April 14/Monday of Holy Week
Wait for the LORD; be strong, and let your heart take courage; wait for the LORD! ~ Ps 27.14
Have you ever thought about how much time you spend waiting? Idling in traffic, biding time in a TSA or grocery store line, checking the status of a college or job application, awaiting the MRI report, or the baby’s arrival, or the wedding day. Waiting is endemic to the human condition: spiritual beings though we may be, we live in time, hearing the clock tick, straining to hear it tock, ever oriented towards what comes next. How, then, might we conduct ourselves given that we are, in a very real sense, trapped in time? We can wait impatiently — fuming, pacing, angry. We can wait idly, twiddling our thumbs and numbing our anxiety with Hulu or Bacardi. We can wait with dread, gripped by a pessimistic belief that all shall not be well. But as the dark rhythms of this week thrum along, inexorably building in ominous intensity as the days go by, towards that horrific day on Calvary’s hill, we might consider facing the uncertainties of the future with hope and trust, as our psalmist counsels us.

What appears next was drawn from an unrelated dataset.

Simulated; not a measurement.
{"formula": "TlRu(HF2)F4", "space_group": "P1", "property": "Mössbauer parameters", "of": {"nucleus": "99Ru"}, "method": {"name": "r²SCAN", "program": "dft", "known_error": "In our tests its isomer shifts missed 11 measured ones by 0.06 mm/s on average, of a range of 1.9."}, "notes": ["The parameters are for atoms at rest. Velocities are for the γ ray of 89.4 keV. The coupling is eQVzz, for the excited level's tabulated quadrupole moment Q of +231 mb (Stone, IAEA, INDC(NDS)-0833, 2021).", "The hyperfine field rests on the calculated magnetic order, leaves out its orbital and dipolar parts, which can be as large, and isn't given as a value. In our tests on two oxides, with parallel spins, it was 0.9 and 2.9 times the measured one.", "The isomer shift is against Ru metal, from the density at the nucleus by a straight line that is fitted to the measured shifts of 11 sites. Four of those are complex ions, which we calculated in salts of our own choice. We haven't compared this nucleus's calculated couplings with measured ones.", "Spin–orbit coupling is left out, which can move the gradients at and beside Tl. In our tests it moved some heavy elements' by next to nothing, and Bi's in Bi₂Se₃ by over half.", "The gradients are those of the magnetic state, whose order, uneven filling of the orbitals or slight distortion can give a site a gradient or an asymmetry that the structure's symmetry forbids.", "The gradient at Ru depends on how its open d shell is filled, which spin–orbit coupling, left out here, can change. In our tests on four salts of Fe with nearly degenerate d orbitals, the splittings were mostly 1.6 to 3 times too large.", "The remaining notes are on the crystal's structure and ground state.", "The magnetic orders were compared without spin–orbit coupling, which is strong on Ru, and can change which is lowest.", "r²SCAN can choose the wrong magnetic order, or give one to a crystal that really has none."], "caution": "The crystal's structure or ground state is in some doubt; see the notes after the results.", "structure": {"cell": {"a": 5.034, "b": 5.39, "c": 5.799, "alpha": 80.77, "beta": 84.54, "gamma": 62.1}, "sites": [["Tl", "1a", 0, 0, 0], ["Ru", "1a", 0.5552, 0.6412, 0.5235], ["H", "1a", 0.5461, 0.1482, 0.5199], ["F", "1a", 0.142, 0.8609, 0.4746], ["F", "1a", 0.468, 0.4925, 0.8326], ["F", "1a", 0.5535, 0.9604, 0.6552], ["F", "1a", 0.55, 0.3243, 0.39], ["F", "1a", 0.631, 0.7946, 0.2121], ["F", "1a", 0.9624, 0.4222, 0.577]], "relaxed_in": "r²SCAN", "starting_structure": "a calculated one from the Alexandria database"}, "values": {"sites": {"Ru": {"isomer_shift_mm_per_s": -0.37, "quadrupole_coupling_mm_per_s": -1.19, "Vzz_1e21_V_per_m2": -15.3, "asymmetry": 0.74, "Vzz_axis": "towards a neighbouring F", "contact_hyperfine_field_T": null}}}, "ground_state": {"method": "r²SCAN", "program": "dft", "energy_above_hull_meV_per_atom": 22, "magnetic_order": "antiferromagnetic"}, "notes_on_the_results": {"notes": ["At Ru the calculation gives a contact hyperfine field of size 41.4 T.", "By Löwdin's projections, Ru's d orbitals hold 5.88 electrons, and dxy + dx²−y² − (dxz + dyz)/2 − dz² is −0.41, with z along the axis of Vzz. These counts move charge from anions to cations, so they compare only between sites with like neighbours, and to about 0.03 electron. A positive imbalance makes Vzz more positive, but uneven p orbitals, which aren't counted, often outweigh it.", "The remaining notes are on the crystal's structure and ground state.", "Without a U, the gap in r²SCAN of a compound with moments on an open d shell can be several times too narrow."]}, "run_times": {"this_property": ["r²SCAN single point with electric field gradients (18 atoms, 144 k-points, spin-polarised): 47 s on 16 vCPUs (Intel Xeon).", "r²SCAN single point (18 atoms, 144 k-points, spin-polarised): 36 s on 16 vCPUs (Intel Xeon).", "Together these used 22 vCPU-minutes."]}}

In Hebrew, the verb qvh, “to wait,” also means “to hope.” As the 20th-century French Jesuit theologian and philosopher Pierre Teilhard de Chardin wrote, “We are impatient of being on the way to something unknown, something new. . . Give Our Lord the benefit of believing that his hand is leading you, and accept the anxiety of feeling yourself in suspense and incomplete.” On the other side of time lives eternity; on the other side of death lies love. Let us, then, wait in joyful hope, bolstered by trust in God’s promises.
Almighty and eternal God, Give me the grace to wait with strength and courage throughout these dark days. Amen.